A top-ranking Lebanese security officer who died in a massive car bomb blast in Beirut on Friday may have been the intended target of the attack, local media reported.
Local television confirmed that Brig. Gen. Wissam al-Hassan, the intelligence chief of Lebanon’s Internal Security Forces, and seven others were killed in the explosion, which occurred in Ashrafiya, a predominantly Christian district in East Beirut.
More than 80 others were injured.
There was no claim of responsibility for the attack, the first car bombing in Beirut in four years.
Hassan was close to former Lebanese prime minister and current opposition leader Saad Hariri, who was quick to blame Syrian President Bashar al-Assad’s regime for the bombing.
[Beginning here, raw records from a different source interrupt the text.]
Relaxed structures from a DFT study of C on N's site next to Ti on Al's site in AlN (P63mc)

They can include metastable forms and reference structures, such as a clean host or a free molecule. Learned potentials proposed many of the starting structures, and made any amorphous part.

A periodic cell (Al149CN149Ti, charge +1, net moment 1 μB), relaxed in DD-r2SCAN (23.6% exact exchange):
300
Lattice="15.468 0 0 -7.734 13.3956 0 0 0 14.8518" pbc="T T T"
N 0 1.785 1.89
N 3.092 1.774 1.886
N 6.188 1.774 1.886
N 9.28 1.785 1.89
N 12.374 1.786 1.89
N 4.64 4.436 1.894
N -1.548 4.466 1.89
N 1.545 4.465 1.893
N 7.734 4.465 1.893
N 10.828 4.466 1.89
N -3.094 7.147 1.886
N -0.012 7.149 1.886
N 9.291 7.149 1.886
N 3.067 7.159 1.894
N 6.212 7.159 1.895
N -4.639 9.825 1.889
N -1.55 9.825 1.889
N 1.536 9.831 1.886
N 4.64 9.825 1.893
N 7.743 9.831 1.886
N -6.185 12.501 1.886
N -3.094 12.5 1.889
N -0.003 12.501 1.886
N 3.092 12.503 1.89
N 6.188 12.503 1.89
Al 1.541 0.884 2.473
Al 4.64 0.883 2.475
Al 7.739 0.884 2.473
Al 10.828 0.894 2.475
Al 13.919 0.894 2.475
Al 3.06 3.536 2.482
Al 6.219 3.536 2.482
Al -0.011 3.566 2.476
Al 9.29 3.566 2.476
Al 12.374 3.571 2.475
Al 1.499 6.241 2.482
Al 7.781 6.241 2.482
Al -1.558 6.251 2.473
Ti 4.64 6.251 2.488
Al 10.837 6.251 2.473
Al -3.094 8.932 2.474
Al -0.009 8.936 2.475
Al 9.289 8.936 2.475
Al 3.078 8.977 2.482
Al 6.201 8.977 2.482
Al -4.64 11.609 2.474
Al -1.549 11.609 2.474
Al 1.541 11.619 2.473
Al 4.64 11.621 2.476
Al 7.738 11.619 2.473
N 1.539 0.885 4.364
N 4.64 0.887 4.367
N 7.74 0.885 4.364
N 10.828 0.894 4.365
N 13.919 0.894 4.365
N 3.072 3.534 4.363
N 6.207 3.534 4.363
N -0.003 3.571 4.366
N 9.283 3.571 4.366
N 12.374 3.571 4.365
N -1.558 6.249 4.364
N 10.838 6.249 4.364
N 1.503 6.252 4.363
N 7.776 6.252 4.363
N -3.094 8.93 4.366
N -0.006 8.934 4.367
N 9.286 8.934 4.367
N 3.071 8.967 4.363
N 6.209 8.967 4.363
N -4.641 11.61 4.366
N -1.547 11.61 4.366
N 1.542 11.62 4.364
N 4.64 11.613 4.366
N 7.737 11.62 4.364
C 4.64 6.251 4.454
Al -0.004 1.784 4.952
Al 3.082 1.755 4.957
Al 6.198 1.755 4.957
Al 9.283 1.784 4.952
Al 12.374 1.786 4.951
Al 4.64 4.339 4.96
Al -1.551 4.464 4.952
Al 1.538 4.461 4.956
Al 7.741 4.461 4.956
Al 10.831 4.464 4.952
Al -3.094 7.146 4.953
Al -0.033 7.15 4.957
Al 2.984 7.207 4.96
Al 6.296 7.207 4.96
Al 9.312 7.15 4.957
Al -4.636 9.827 4.953
Al -1.553 9.827 4.953
Al 1.525 9.849 4.957
Al 4.64 9.833 4.956
Al 7.754 9.849 4.957
Al -6.186 12.502 4.953
Al -3.094 12.496 4.953
Al -0.002 12.502 4.953
Al 3.092 12.507 4.952
Al 6.187 12.507 4.952
N 0 1.786 6.842
N 3.092 1.782 6.845
N 6.187 1.782 6.845
N 9.28 1.786 6.842
N 12.374 1.786 6.841
N -1.548 4.466 6.842
N 1.547 4.466 6.843
N 4.64 4.456 6.839
N 7.733 4.466 6.843
N 10.827 4.466 6.842

Relaxed crystal structures

CaCSbF (C2/m), relaxed in r2SCAN:
{"group": "C2/m", "cell": {"a": 6.783, "b": 3.825, "c": 13.068, "beta": 95.47}, "sites": [["Ca", "4i", 0.2474, 0, 0.1431], ["C", "4i", 0.4373, 0, 0.9619], ["Sb", "4i", 0.3466, 0, 0.5651], ["F", "4i", 0.0674, 0, 0.7951]]}

CaCSbF (Immm), relaxed in r2SCAN:
{"group": "Immm", "cell": {"a": 3.507, "b": 4.493, "c": 19.907}, "sites": [["Ca", "4i", 0, 0, 0.3145], ["Sb", "4i", 0, 0, 0.0979], ["C", "4j", 0.5, 0, 0.0335], ["F", "4j", 0.5, 0, 0.2424]]}

CaCSbF (Pm), relaxed in r2SCAN:
{"group": "Pm", "cell": {"a": 5.007, "b": 4.158, "c": 59.046, "beta": 95.31}, "sites": [["Ca", "1a", 0, 0, 0], ["Ca", "1b", -0.1084, 0.5, 0.0698], ["Ca", "1a", 0.5696, 0, 0.1535], ["Ca", "1b", 0.4764, 0.5, 0.2186], ["Ca", "1a", 0.1416, 0, 0.3016], ["Ca", "1b", 0.0484, 0.5, 0.3668], ["Ca", "1a", 0.717, 0, 0.4502], ["Ca", "1b", 0.6216, 0.5, 0.5153], ["Ca", "1a", 0.3307, 0, 0.5989], ["Ca", "1b", 0.8173, 0.5, 0.6329], ["Ca", "1a", 0.3579, 0, 0.6644], ["Ca", "1b", 0.893, 0.5, 0.6973], ["Ca", "1a", 0.4284, 0, 0.7298], ["Ca", "1b", 0.9637, 0.5, 0.762], ["Ca", "1a", -0.4999, 0, 0.7955], ["Ca", "1b", 0.0329, 0.5, 0.8255], ["Sb", "1b", 0.5086, 0.5, 0.0236], ["Sb", "1a", 0.3872, 0, 0.0555], ["Sb", "1a", 0.0408, 0, 0.1154], ["Sb", "1b", 0.4241, 0.5, 0.1082], ["Sb", "1b", 0.067, 0.5, 0.1689], ["Sb", "1a", -0.02, 0, 0.2026], ["Sb", "1a", 0.6108, 0, 0.2629], ["Sb", "1b", 1.0066, 0.5, 0.2571], ["Sb", "1b", 0.6384, 0.5, 0.3174], ["Sb", "1a", 0.5519, 0, 0.3511], ["Sb", "1a", 0.1882, 0, 0.4116], ["Sb", "1b", 0.5776, 0.5, 0.4053], ["Sb", "1b", 0.2131, 0.5, 0.4662], ["Sb", "1a", 0.1249, 0, 0.4999], ["Sb", "1a", 0.7825, 0, 0.5613], ["Sb", "1b", 1.1503, 0.5, 0.5516], ["F", "1b", -0.057, 0.5, 0.9864], ["F", "1b", 0.4317, 0.5, 0.609], ["F", "1a", 0.0828, 0, 0.6286], ["F", "1a", 0.6049, 0, 0.6337], ["F", "1b", 0.1101, 0.5, 0.6636], ["F", "1b", 0.6017, 0.5, 0.6645], ["F", "1a", 0.137, 0, 0.6962], ["F", "1a", 0.6458, 0, 0.6964], ["F", "1b", 0.1827, 0.5, 0.7289], ["F", "1b", 0.673, 0.5, 0.7289], ["F", "1a", 0.2084, 0, 0.7615], ["F", "1a", 0.7174, 0, 0.7615], ["F", "1b", 0.2527, 0.5, 0.7939], ["F", "1b", 0.7442, 0.5, 0.7939], ["F", "1a", 0.2734, 0, 0.826], ["F", "1a", 0.7933, 0, 0.826], ["C", "2c", 0.0887, 0.1678, 0.8768], ["C", "2c", 0.5887, 0.1673, 0.8767], ["C", "2c", 0.3389, 0.332, 0.8768], ["C", "2c", 0.8385, 0.332, 0.8768], ["C", "2c", 0.154, 0.3324, 0.9367], ["C", "2c", 0.6539, 0.3325, 0.9367], ["C", "2c", 0.404, 0.1679, 0.9367], ["C", "2c", 0.9039, 0.1678, 0.9367]]}

CaCSbF (C2/m), relaxed in r2SCAN:
{"group": "C2/m", "cell": {"a": 7.523, "b": 4.172, "c": 89.57, "beta": 91.82}, "sites": [["C", "4g", 0, 0.3324, 0], ["C", "8j", 0.1667, 0.1676, 0], ["C", "8j", 0.0153, 0.1674, 0.0392], ["C", "8j", 0.3485, 0.1679, 0.0393], ["C", "8j", 0.6821, 0.1675, 0.0392], ["F", "4i", 0.5505, 0, 0.0694], ["Ca", "4i", 0.8677, 0, 0.0707], ["Sb", "4i", 0.1569, 0, 0.0964], ["Sb", "4i", 0.7024, 0, 0.1166], ["Ca", "4i", 0.0202, 0, 0.1393], ["F", "4i", 0.3366, 0, 0.1475], ["F", "4i", 0.0238, 0, 0.1646], ["Ca", "4i", 0.3343, 0, 0.1726], ["Sb", "4i", 0.6459, 0, 0.1954], ["Sb", "4i", 0.2326, 0, 0.2149], ["Ca", "4i", 0.5442, 0, 0.2377], ["F", "4i", 0.8549, 0, 0.2458], ["F", "4i", 0.5438, 0, 0.2629], ["Ca", "4i", 0.8545, 0, 0.2709], ["Sb", "4i", 0.166, 0, 0.2937], ["Sb", "4i", 0.7529, 0, 0.3132], ["Ca", "4i", 0.0645, 0, 0.3359], ["F", "4i", 0.3752, 0, 0.344], ["F", "4i", 0.0641, 0, 0.3611], ["Ca", "4i", 0.3747, 0, 0.3692], ["Sb", "4i", 0.6863, 0, 0.392], ["Sb", "4i", 0.2732, 0, 0.4115], ["Ca", "4i", 0.5848, 0, 0.4342], ["F", "4i", 0.8954, 0, 0.4423], ["F", "4i", 0.5843, 0, 0.4594], ["Ca", "4i", 0.895, 0, 0.4675], ["Sb", "4i", 0.2065, 0, 0.4903]]}

CaSbF (Pmmn), no spin, relaxed in r2SCAN:
{"group": "Pmmn", "origin": 2, "cell": {"a": 4.197, "b": 4.338, "c": 7.37}, "sites": [["Ca", "2a", 0.25, 0.25, 0.1575], ["Sb", "2b", 0.25, 0.75, 0.4915], ["F", "2b", 0.25, 0.75, 0.9952]]}

CaCSbF (Pm), relaxed in r2SCAN:
{"group": "Pm", "cell": {"a": 5.003, "b": 4.19, "c": 58.357, "beta": 90.7}, "sites": [["Ca", "1a", 0.812, 0, 0.0451], ["Ca", "1b", 0.6538, 0.5, 0.1102], ["Ca", "1a", 0.2761, 0, 0.1941], ["Ca", "1b", 0.7368, 0.5, 0.2274], ["Ca", "1a", 0.2467, 0, 0.259], ["Ca", "1b", 0.7508, 0.5, 0.292], ["Ca", "1a", 0.2556, 0, 0.3246], ["Ca", "1b", 0.7602, 0.5, 0.3571], ["Ca", "1a", 0.2656, 0, 0.3901], ["Ca", "1b", 0.7648, 0.5, 0.4217], ["Ca", "1a", 0.3147, 0, 0.4551], ["Ca", "1b", 0.7124, 0.5, 0.5384], ["Ca", "1a", 0.8842, 0, 0.6036], ["Ca", "1b", 0.3156, 0.5, 0.6877], ["Ca", "1a", 0.4851, 0, 0.7532], ["Ca", "1b", 0.9145, 0.5, 0.8323], ["Sb", "1b", 0.6613, 0.5, 0.9988], ["Sb", "1a", 0.3023, 0, 0.0086], ["Sb", "1b", 0.3, 0.5, 0.0601], ["Sb", "1a", 0.1704, 0, 0.0943], ["Sb", "1b", 0.1396, 0.5, 0.1477], ["Sb", "1a", 0.7625, 0, 0.1572], ["Sb", "1a", 0.8114, 0, 0.4922], ["Sb", "1b", 0.1941, 0.5, 0.5015], ["Sb", "1a", 0.2343, 0, 0.5538], ["Sb", "1b", 0.3604, 0.5, 0.5878], ["Sb", "1a", 0.4031, 0, 0.6423], ["Sb", "1b", 0.797, 0.5, 0.6489], ["Sb", "1a", 0.8377, 0, 0.703], ["Sb", "1b", 0.9626, 0.5, 0.7367], ["Sb", "1a", 0.9938, 0, 0.7925], ["Sb", "1b", 0.4222, 0.5, 0.7969], ["F", "1b", 0.3484, 0.5, 0.2061], ["F", "1a", 1.0057, 0, 0.2246], ["F", "1a", 0.5265, 0, 0.229], ["F", "1b", 0.9984, 0.5, 0.259], ["F", "1b", 0.4896, 0.5, 0.2599], ["F", "1a", 0.9962, 0, 0.2918], ["F", "1a", 0.5056, 0, 0.292], ["F", "1b", 1.011, 0.5, 0.3246], ["F", "1b", 0.5008, 0.5, 0.3246], ["F", "1a", 1.0056, 0, 0.3574], ["F", "1a", 0.5149, 0, 0.3572], ["F", "1b", 1.0175, 0.5, 0.3902], ["F", "1b", 0.5083, 0.5, 0.3893], ["F", "1a", 1.0346, 0, 0.4246], ["F", "1a", 0.5539, 0, 0.4202], ["F", "1b", 0.384, 0.5, 0.4432], ["C", "2c", 0.9185, 0.1679, 0.873], ["C", "2c", 0.4185, 0.1668, 0.873], ["C", "2c", 0.1692, 0.3321, 0.8731], ["C", "2c", 0.6679, 0.3321, 0.8731], ["C", "2c", 0.9279, 0.3325, 0.9331], ["C", "2c", 0.4279, 0.3325, 0.9331], ["C", "2c", 0.1779, 0.1675, 0.9331], ["C", "2c", 0.6779, 0.1675, 0.9331]]}

CaCSbF (Pm), relaxed in r2SCAN:
{"group": "Pm", "cell": {"a": 5.01, "b": 4.198, "c": 57.193, "beta": 91.8}, "sites": [["Ca", "1a", 0.812, 0, 0.0451], ["Ca", "1b", 0.6763, 0.5, 0.1107], ["Ca", "1a", 0.3185, 0, 0.1955], ["Ca", "1b", 0.7857, 0.5, 0.2294], ["Ca", "1a", 0.3028, 0, 0.2617], ["Ca", "1b", 0.8144, 0.5, 0.2953], ["Ca", "1a", 0.3264, 0, 0.3285], ["Ca", "1b", 0.8383, 0.5, 0.3617], ["Ca", "1a", 0.351, 0, 0.3953], ["Ca", "1b", 0.857, 0.5, 0.4276], ["Ca", "1a", 0.4143, 0, 0.4615], ["Ca", "1b", 0.8279, 0.5, 0.5466], ["Ca", "1a", 1.0124, 0, 0.6133], ["Ca", "1b", 0.4574, 0.5, 0.694], ["Ca", "1b", 0.7676, 0.5, 0.8401], ["Ca", "1a", 0.6251, 0, 0.904], ["Sb", "1b", 0.6668, 0.5, 0.9998], ["Sb", "1a", 0.2816, 0, 0.0042], ["Sb", "1b", 0.303, 0.5, 0.0586], ["Sb", "1a", 0.1952, 0, 0.0942], ["Sb", "1b", 0.1742, 0.5, 0.1483], ["Sb", "1a", 0.7958, 0, 0.1577], ["Sb", "1a", 0.9191, 0, 0.4992], ["Sb", "1b", 0.3018, 0.5, 0.5088], ["Sb", "1a", 0.3525, 0, 0.5619], ["Sb", "1b", 0.485, 0.5, 0.5963], ["Sb", "1a", 0.5303, 0, 0.6534], ["Sb", "1b", 0.9574, 0.5, 0.658], ["Sb", "1a", 0.2554, 0, 0.8551], ["Sb", "1b", 1.1352, 0.5, 0.8926], ["Sb", "1a", 1.1651, 0, 0.9439], ["Sb", "1b", 0.7769, 0.5, 0.9486], ["F", "1b", 0.3927, 0.5, 0.2078], ["F", "1a", 1.0541, 0, 0.2266], ["F", "1a", 0.5762, 0, 0.231], ["F", "1b", 1.0546, 0.5, 0.2616], ["F", "1b", 0.5458, 0.5, 0.2625], ["F", "1a", 1.0596, 0, 0.2951], ["F", "1a", 0.5693, 0, 0.2953], ["F", "1b", 1.082, 0.5, 0.3285], ["F", "1b", 0.5715, 0.5, 0.3285], ["F", "1a", 1.0837, 0, 0.3619], ["F", "1a", 0.5932, 0, 0.3617], ["F", "1b", 1.1028, 0.5, 0.3954], ["F", "1b", 0.5933, 0.5, 0.3945], ["F", "1a", 1.1276, 0, 0.4304], ["F", "1a", 0.6463, 0, 0.426], ["F", "1b", 0.4804, 0.5, 0.4494], ["C", "2c", 0.2208, 0.3326, 0.7356], ["C", "2c", 0.7221, 0.3325, 0.7356], ["C", "2c", 0.4714, 0.1675, 0.7355], ["C", "2c", 0.9713, 0.1664, 0.7355], ["C", "2c", 0.752, 0.1675, 0.796], ["C", "2c", 0.2518, 0.1664, 0.7955], ["C", "2c", 0.5015, 0.3326, 0.7957], ["C", "2c", 1.0023, 0.3327, 0.7957]]}

CaCSbF (P21/c), relaxed in r2SCAN:
{"group": "P2_1/c", "cell": {"a": 30.108, "b": 4.137, "c": 7.483, "beta": 93.57}, "sites": [["Ca", "4e", 0.0423, 0.25, 0.3856], ["Ca", "4e", 0.1741, 0.25, 0.4187], ["Ca", "4e", 0.2585, 0.75, 0.1899], ["C", "4e", 0.4999, 0.1678, 0.1666], ["C", "4e", 0.4999, 0.1679, 0.5], ["C", "4e", 0.4999, 0.1678, 0.8333], ["Sb", "4e", 0.1095, 0.75, 0.1525], ["Sb", "4e", 0.3305, 0.25, 0.4578], ["Sb", "4e", 0.3699, 0.75, 0.2176], ["F", "4e", 0.0013, 0.75, 0.3753], ["F", "4e", 0.2176, 0.75, 0.4296], ["F", "4e", 0.2202, 0.25, 0.1803]]}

“We accuse Bashar al-Assad of murdering Hassan, a guarantor of security in Lebanon,” Hariri told local television on Friday.
Last August Hassan uncovered a terror conspiracy that ultimately led to the arrest of a pro-Syrian politician and former Lebanese minister, Michel Samaha.
Even before today’s bombing, the conflict in Syria, which has dragged on for 19 months, had divided Lebanon into two camps: those who support Assad’s regime – such as the militant Shiite group Hezbollah and its allies, the March 8 Coalition - and those who oppose it – including the Hariri-led March 14 coalition.
Hezbollah itself condemned today’s attack as “a monstrous crime aimed at undermining Lebanon’s stability and national unity.”
Bereaved members of the anti-Assad camp used burning tires to shut down a number of streets in Beirut on Friday evening as well as closing the Beirut-Damascus highway in the Bekaa Valley and roads in other parts of the country.
In the northern city of Tripoli, gunfire broke out between supporters and opponents of the Assad regime.